Work to complete:
In the listing below, every line with the word "held" needs to be copied.

Provided entries:
First-principles data

- MoCuZn (space group #99), on the lattice of MoIrZn: HISS+SOC calculated VBM–CBM gap 0.00 eV
- AlNbO<sub>4</sub> (space group #65), -3% uniaxial strain along [100]: DD-PBE0 calculated VBM–CBM gap 3.45 eV
- V<sub>5</sub>Au (space group #65): HISS calculated VBM–CBM gap 0.00 eV
- ordered Ba<sub>0.5</sub>Ca<sub>0.5</sub>Sr<sub>2</sub>InO (space group #139): HSE06 hybrid DFT calculated VBM–CBM gap 0.00 eV
- Mg<sub>3</sub>CuAg<sub>2</sub> (space group #123), on the lattice of Mg3AuAg2: HSE06 hybrid DFT calculated VBM–CBM gap 0.00 eV
- tetragonal PtS, at 3 GPa: TPSS calculated VBM–CBM gap 0.68 eV; vs expt.: PtS (P42/mmc) at ambient pressure: optical gap = 0.8 eV (300 K, direct)
- CdSn2I6 (space group C2/m): HISS calculated VBM–CBM gap 2.45 eV
- ordered Ga<sub>0.25</sub>Al<sub>0.75</sub>As<sub>0.5</sub>P<sub>0.25</sub>Sb<sub>0.25</sub> (space group #6): r2SCAN meta-GGA calculated VBM–CBM gap 0.60 eV
- Ca<sub>2</sub>PtFeN (space group #123): HSE06 hybrid DFT calculated VBM–CBM gap 0.00 eV
- CaCu2InS4 (space group I-42m): HSE06 hybrid DFT calculated VBM–CBM gap 0.00 eV
- SiC (space group #136): B1WC calculated VBM–CBM gap 2.96 eV; vs expt.: SiC (4H, P63mc): band gap = 3.23 eV (approximate)
- LaAl<sub>2</sub>Sb (space group #123), on the lattice of LaSn2Sb: HSE12s calculated VBM–CBM gap 0.00 eV
- GeSi<sub>2</sub> (space group #119), +2.4% uniaxial strain along [001], other dimensions held: DFT (PBEsol) calculated VBM–CBM gap 0.37 eV
- Cs2FeCdC6N6 (space group Fm-3m), at 2 GPa: HSE06 hybrid DFT calculated VBM–CBM gap 5.79 eV
- ilmenite-type ZnGeO3 (space group R-3): r2SCANh calculated VBM–CBM gap 4.08 eV
- Zn3Sn2SiP6 (space group C2), on the lattice of Zn3SiGe2P6: vdW-DF-C09 calculated VBM–CBM gap 0.87 eV
- BaCuZnAs<sub>2</sub> (space group #119): HSE06 hybrid DFT calculated VBM–CBM gap 0.00 eV
- Pt<sub>5</sub>InGe (space group #123): HSE06 hybrid DFT calculated VBM–CBM gap 0.00 eV
- Ca2ZnY (space group P4mm): HSE06 hybrid DFT calculated VBM–CBM gap 0.00 eV
- LiTiNO (space group #187), on the lattice of LiZrNO: TASK calculated VBM–CBM gap 1.03 eV
- Cs<sub>2</sub>Cd<sub>2</sub>SSe<sub>2</sub> (space group #12), on the lattice of Rb2Cd2SSe2: HSE06 hybrid DFT calculated VBM–CBM gap 2.49 eV
- Ta<sub>4</sub>VCN<sub>4</sub> (space group #156): r2SCAN meta-GGA calculated VBM–CBM gap 0.00 eV
- MgZnO2 (space group R3m), +3.6% biaxial strain in the (10-10) plane, other dimensions held: r2SCAN0 calculated VBM–CBM gap 4.13 eV; vs expt.: MgZnO2 (alloy, P63mc): band gap = 4.5 eV (film)
- ZrS<sub>2</sub> (space group #87): optB88-vdW calculated VBM–CBM gap 1.21 eV; vs expt.: ZrS2 (C6, P-3m1): band gap = 1.68 eV (indirect)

Worked solution:
- GeSi<sub>2</sub> (space group #119), +2.4% uniaxial strain along [001], other dimensions held: DFT (PBEsol) calculated VBM–CBM gap 0.37 eV
- MgZnO2 (space group R3m), +3.6% biaxial strain in the (10-10) plane, other dimensions held: r2SCAN0 calculated VBM–CBM gap 4.13 eV; vs expt.: MgZnO2 (alloy, P63mc): band gap = 4.5 eV (film)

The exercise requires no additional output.